Volkswagen Sale in Western Europe fell 0.5 Percent in July



The largest car maker of the Europe, the Volkswagen Ag recently announced that the global sales of the company’s car fell 0.5 percent in July to 466,100 vehicles. As stated by the company this fall in the sale is due to weak demand in Western Europe. The fall in the sales is notable, and the company says that excluding German, the home market of the brand, this downfall is 6.8 per cent to 492,400 vehicles and the year- to-date sales are up 4 percent to 3.38 million vehicles.

The car market is showing a pretty bad business in the recent time as the car sales over all shows a fall of 5.6 percent last month. In Germany it fell 4.7%, in France  8.4% and In Italy it is 5.5%. It is only UK hat is showing a little better sale with more than 162,000 new cars registered for sale in July 2013, which means 12.7% rise on the figure of July 2012.

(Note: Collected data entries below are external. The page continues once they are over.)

With HSE06+D3(BJ), we obtain for As substituting for S (next to 3 W) in TaWS2Se2 [R3m] (12.5% As) (remark: doubtful: the cells may differ in a second way, such as a distortion that only some of them made, so their differences needn't come from the stated change) a density of states within about 0.4 eV of the Fermi level of 0.353 states/eV per atom.
Calculations on a neutral Nb antisite on the Mn site (next to 8 Ti) in Mn3NbTi2 [P4/mmm, tetragonal] (supercell of 24 atoms) with HSE yield a density of states within about 0.4 eV of the Fermi level of 0.460 states/eV per atom, a spin polarisation near the Fermi level of -25.06 %, a net spin moment of the cell of 8.373 μB and a largest spin moment on one atom of 3.723 μB.
Calculations on delafossite CoPtO2 with BEEF-vdW yield a density of states within about 0.4 eV of the Fermi level of 0.267 states/eV per atom.
With r²SCAN, we obtain for the neutral Sr vacancy in InIrSr2O6 [C2/m, monoclinic] (supercell of 30 atoms) (remark: doubtful) a density of states within about 0.4 eV of the Fermi level of 0.265 states/eV per atom, a spin polarisation near the Fermi level of -95.98 % and a net spin moment of the cell of 8 μB.
With rVV10, we obtain for the neutral W vacancy (next to 6 Se) in W3NbS2Se6 [Imm2, orthorhombic] (supercell of 24 atoms) a density of states within about 0.4 eV of the Fermi level of 0.496 states/eV per atom.
Calculations on the neutral F vacancy (site 2 of 2) in Pd2RbF5 [Imma, orthorhombic] (supercell of 32 atoms) with r²SCAN+SOC yield a density of states within about 0.4 eV of the Fermi level of 0.304 states/eV per atom.
With GGA-PBEsol, we obtain for IrCo5V2Ti4 [Cm, monoclinic] a density of states within about 0.4 eV of the Fermi level of 1.052 states/eV per atom, a spin polarisation near the Fermi level of 31.32 %, a largest spin moment on one atom of 1.142 μB and an energy of mixing from Ti6Co5Ir and V6Co5Ir in the Immm structure of 10.43 meV/atom.
With BEEF-vdW, we obtain for Hg substituting for Al (next to 8 Al and 4 Nb) in ordered TiTa0.5Nb0.5Al6 [P4/mmm, tetragonal] (doped with 8.33% mercury) a density of states within about 0.4 eV of the Fermi level of 0.430 states/eV per atom.
Calculations on Cd substituting for Pd (site 1 of 6) in Co4Pd3 [P3m1] (5.56% Cd) with BEEF-vdW yield a density of states within about 0.4 eV of the Fermi level of 1.069 states/eV per atom, a spin polarisation near the Fermi level of -70.52 %, a net spin moment of the cell of 47.39 μB and a largest spin moment on one atom of 1.961 μB.
With optB88-vdW, we obtain for Sb substituting for Mo (site 2 of 2) in TaMo2TiSe8 [Pmm2, orthorhombic] (substituted fraction x = 1/8) a density of states within about 0.4 eV of the Fermi level of 0.502 states/eV per atom.
Calculations on the neutral Cu vacancy in CuNi3Co2 [P-3m1, trigonal] (supercell of 36 atoms) with r²SCAN+rVV10 yield a density of states within about 0.4 eV of the Fermi level of 0.957 states/eV per atom, a spin polarisation near the Fermi level of -70.32 %, a net spin moment of the cell of 34.29 μB and a largest spin moment on one atom of 2.018 μB.
With r²SCAN, we obtain for a neutral Ti antisite on the Mn site in SnMn4Ti [F-43m, cubic] (supercell of 24 atoms) (remark: doubtful) a density of states within about 0.4 eV of the Fermi level of 0.942 states/eV per atom, a spin polarisation near the Fermi level of 27.13 %, a net spin moment of the cell of 14.2 μB and a largest spin moment on one atom of 1.740 μB.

Crystal; Space group; System; Method; Remark; Result
SiZr2GeO8; P-4m2; -; DFT-PBEsol; -; average volume per atom 10.3 Å³ per atom
MgCuS2; P4mm; -; DFT (LDA); doubtful; N(E) within ~0.4 eV of E_F 0.324 states/eV per atom
orthorhombic Ni2Dy3Si2; Pbcm, No. 57; -; DFT-PBE; 4f levels left out; theoretical band gap on the k-point mesh, which may exceed the true gap (0 if below 0.1 eV) 0.00 eV
rhombohedral ordered GaP0.6As0.4; R3m, No. 160; -; MACE-MPA-0 (machine-learned potential); -; minimum optical phonon frequency ω_min at the Γ point (imaginary modes negative) 49.34 1/cm
orthorhombic AlBAs2; Pmm2, No. 25; -; rev-vdW-DF2; -; "D_calc 3.584 g/cm3; mean NN distance 2.071 angstrom; lattice constant a 3.672 angstrom; cell length c 6.641 angstrom; average distance from the As site to its first coordination shell 2.024 angstrom"
hexagonal CSi5; P-6m2, No. 187; (0001) biaxial strain, ε_∥ = +1%, ε_⊥ = 0; Tersoff (force field); -; "strain energy 2.673 meV/atom; average in-plane stress (σ_xx + σ_yy)/2 (tensile > 0) 2.573 GPa"
rhombohedral Re4MgO8; R-3m, No. 166; -; SevenNet-l3i5 (machine-learned potential); doubtful: it relaxed to a cell whose proportions differ from the given one's by over 8%; "Hill shear modulus 64.59 GPa; E_VRH 170.8 GPa; C11 324.2 GPa; C12 216.3 GPa; C13 63.13 GPa; C33 210.8 GPa"
monoclinic GeSi2; Cm, No. 8; -; Tersoff (force field); -; average volume per atom 20.8 Å³ per atom
tetragonal MoRe2O9; P4/mmm, No. 123; -; DFT-PBE; -; average volume per atom 13.7 Å³ per atom
GaAsP2Se6; P21; +2% biaxial strain in the (100) plane, other dimensions held; PBE0@PBE; -; theoretical min. direct gap 1.796 eV
trigonal HgCd2F6; P-3m1, No. 164; -; DFT-PBEsol; -; "lattice constant a 3.848 angstrom; cell length c 9.444 angstrom; D_calc 7.397 g/cm3; mean NN distance 2.333 angstrom"
BiSbSe3; -; sheet, +2% uniaxial strain along a shortest lattice vector; HSE06@PBE; -; theoretical min. direct gap 1.455 eV
orthorhombic Ru5Si3; Pbam, No. 55; (001) plane strained biaxially by +1.6%; TPSS; doubtful: the average over energy may be far from the value at the Fermi level itself, and can even change the other way; N(E) within ~0.4 eV of E_F 0.720 states/eV per atom
hexagonal NbWS4; P-6m2, No. 187; -; DFT (r2SCAN); -; N(E) within ~0.2 eV of E_F 0.413 states/eV per atom
orthorhombic HfTi2CN2; Imm2, No. 44; -; DFT-PBE; -; N(E) within ~0.2 eV of E_F 0.375 states/eV per atom
Al2NP; P-4m2; -; WC; -; theoretical energy band gap 0.00 eV
tetragonal Ni6FeMn; P4/mmm, No. 123; at a pressure of 5 GPa; DFT-PBEsol; -; "N(E) within ~0.4 eV of E_F 0.901 states/eV per atom; spin polarisation in the vicinity of the Fermi level -17.13 %; largest atomic spin magnetic moment 3.113 μ_B"
rhombohedral TiBaO3; -; -3% uniaxial strain parallel to [0001]; DFT-PBEsol; -; average lateral strain 0.450 %
PtInSn; F-43m; +1.2% uniaxial strain along [001]; PET-MAD-S 1.6 (machine-learned potential); -; "strain energy 0.643 meV/atom; uniaxial stress (tension positive) 0.808 GPa"
trigonal SnVS4; P3m1, No. 156; ferromagnetically ordered; PBE+D3(BJ); -; "lattice constant a 3.472 angstrom; cell length c 11.40 angstrom; D_calc 4.156 g/cm3; mean NN distance 2.469 angstrom"
trigonal ordered Sn0.5Ge0.5Se2; P-3m1, No. 164; +3% [0001]/[1-100] shear strain; RPBE+D3; -; theoretical energy band gap 0.00 eV
monoclinic WMoS3Se; Pm, No. 6; -; r2SCAN+rVV10; -; "lattice constant a 5.550 angstrom; cell length b 3.205 angstrom; cell length c 6.580 angstrom; D_calc 6.723 g/cm3; mean NN distance 2.424 angstrom; conventional-cell β 106.2 °"
trigonal ordered Si0.5Ge0.5; P-3m1, No. 164; lattice parameters set to SiSn values; PET-MAD-S 1.6 (machine-learned potential); -; incompressibility 27 GPa
trigonal AlAg2Co; P3m1, No. 156; +1.5% uniaxial strain parallel to [11-20]; DFT-PBEsol; -; average lateral strain -0.525 %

{"compound": "Y2Mo4O15 (yttrium molybdenum oxide)", "space_group": "P21/c, #14", "system": "Sr_{Y}", "method": "the study of a defect (r2SCAN, against HSE06's band edges, with one trapped carrier's self-interaction removed)", "defect formation energy E_f (E_F at midgap, most favorable chemical potentials) [eV]": 1.46}
{"compound": "PrHgTl intermetallic", "space_group": "P63/mmc, #194", "method": "DFT (r2SCAN)", "remark": "4f moments left out", "net spin moment [μB/atom]": 0.00}
{"compound": "TaRu3", "space_group": "P-6m2", "system": "interstitial B", "method": "DFT (r2SCAN)", "B–host binding energy for a single guest atom [eV]": 0.08, "effective volume of one added boron atom [Å³]": 8.3, "change in total cell magnetisation on addition of one boron atom [Bohr magnetons]": 0.00}
{"compound": "wurtzite-kesterite Cu2ZnSiSe4", "measured": "Cu2ZnSiSe4 (orthorhombic, Pmn21): density = 5.25 g/cm³ (calculated from lattice parameters)", "method": "r2SCAN+rVV10", "D_calc [g/cm³]": 5.33, "E_hull (compound itself excluded from the hull) [meV/atom]": 0, "cohesion energy [eV/atom]": 3.67}
{"compound": "TaMoSe2S2", "space_group": "P-6m2, #187", "method": "r2SCAN+D4", "mean atomic volume [Å3/atom]": 20.5}
{"compound": "LiZnAs", "space_group": "P4/nmm", "method": "DFT (r2SCAN)", "net spin moment [μB/atom]": 0.00}
{"compound": "Ba3Ir(CN)3", "space_group": "P63/m, #176", "method": "hybrid DFT (HSE06)", "calculated minimum vertical gap between the valence and conduction bands [eV]": 1.74, "calculated band gap with SOC [eV]": 1.15}
{"compound": "orthorhombic LaYO3", "system": "(100) slab", "method": "DFT (r2SCAN)", "IP [eV]": 5.38}
{"compound": "La3AlO6 (lanthanum aluminum oxide)", "space_group": "Cmc21, #36", "method": "hybrid DFT (HSE06)", "calculated minimum vertical gap between the valence and conduction bands [eV]": 5.86}
{"compound": "Cd4BeS5 (cadmium beryllium sulfide)", "space_group": "I-4, #82", "method": "hybrid DFT (HSE06)", "hole Fermi surface complexity factor (HSE06)": 1.8, "hole mass m_h along the lowest-mass direction with the HSE06 hybrid functional [m_0]": 1.02, "HSE06 hole effective mass along the heaviest direction [m_0]": 1.11, "minimum vertical separation between the two highest valence bands near the VBM (HSE06) [eV]": 0.01, "assured HSE06 complexity factor for holes": 1.8, "assured hole DOS mass m_dh calculated with the HSE06 hybrid functional [m_0]": 1.57}
{"compound": "ZnIn2TeS3", "space_group": "P2/m, #10", "method": "r2SCAN+rVV10", "E_exf [meV/Å²]": 17.0, "depth of the highest occupied state below the vacuum level in an isolated layer [eV]": 5.874, "net magnetic moment per unit area of a freestanding monolayer [μB per nm²]": 0, "calculated monolayer E_g,dir − E_g [eV]": 0.00, "calculated band gap increase from bulk to freestanding monolayer [eV]": 0.12}
{"compound": "zinc-blende GaAs", "space_group": "F-43m", "measured": "band gap = 1.42 eV (cubic, direct), band gap = 1.42 eV (zincblende, 300 K, spectroscopic ellipsometry)", "method": "hybrid DFT (HSE06)", "calculated minimum vertical gap between the valence and conduction bands [eV]": 1.44, "calculated band gap with SOC [eV]": 1.32}
{"compound": "Ti4AlC3 (titanium aluminum carbide)", "space_group": "P63/mmc, #194", "system": "C_{i}", "method": "DFT (r2SCAN)", "C–host binding energy for a single guest atom [eV]": -0.80, "effective volume of one added carbon atom [Å³]": 2.1, "change in total cell magnetisation on addition of one carbon atom [Bohr magnetons]": 0.00}
{"compound": "Gd2AsO5", "space_group": "P4/n, #85", "method": "DFT (r2SCAN)", "heat of formation [eV/atom]": -2.90}
{"compound": "ordered Mg0.8Hg0.2S", "space_group": "I-4, #82", "method": "r2SCAN+rVV10", "mean atomic volume [Å3/atom]": 23.0}
{"compound": "ScTaO4 (scandium tantalum oxide)", "space_group": "P21/c, #14", "method": "hybrid DFT (HSE06)", "mean atomic volume [Å3/atom]": 11.7}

The sales Chief of Volkswagen Christian Klingler states that they are currently keeping a close eye on the development of car sales in the global automotive markets. Due to this slow sale of vehicles and the downfall of the profits, unemployment too is rising in the automotive industry. An example of this casualty is closing of a car manufacturing factory in France and cutting the employment of 8000 workers in France’s Peugeot last month.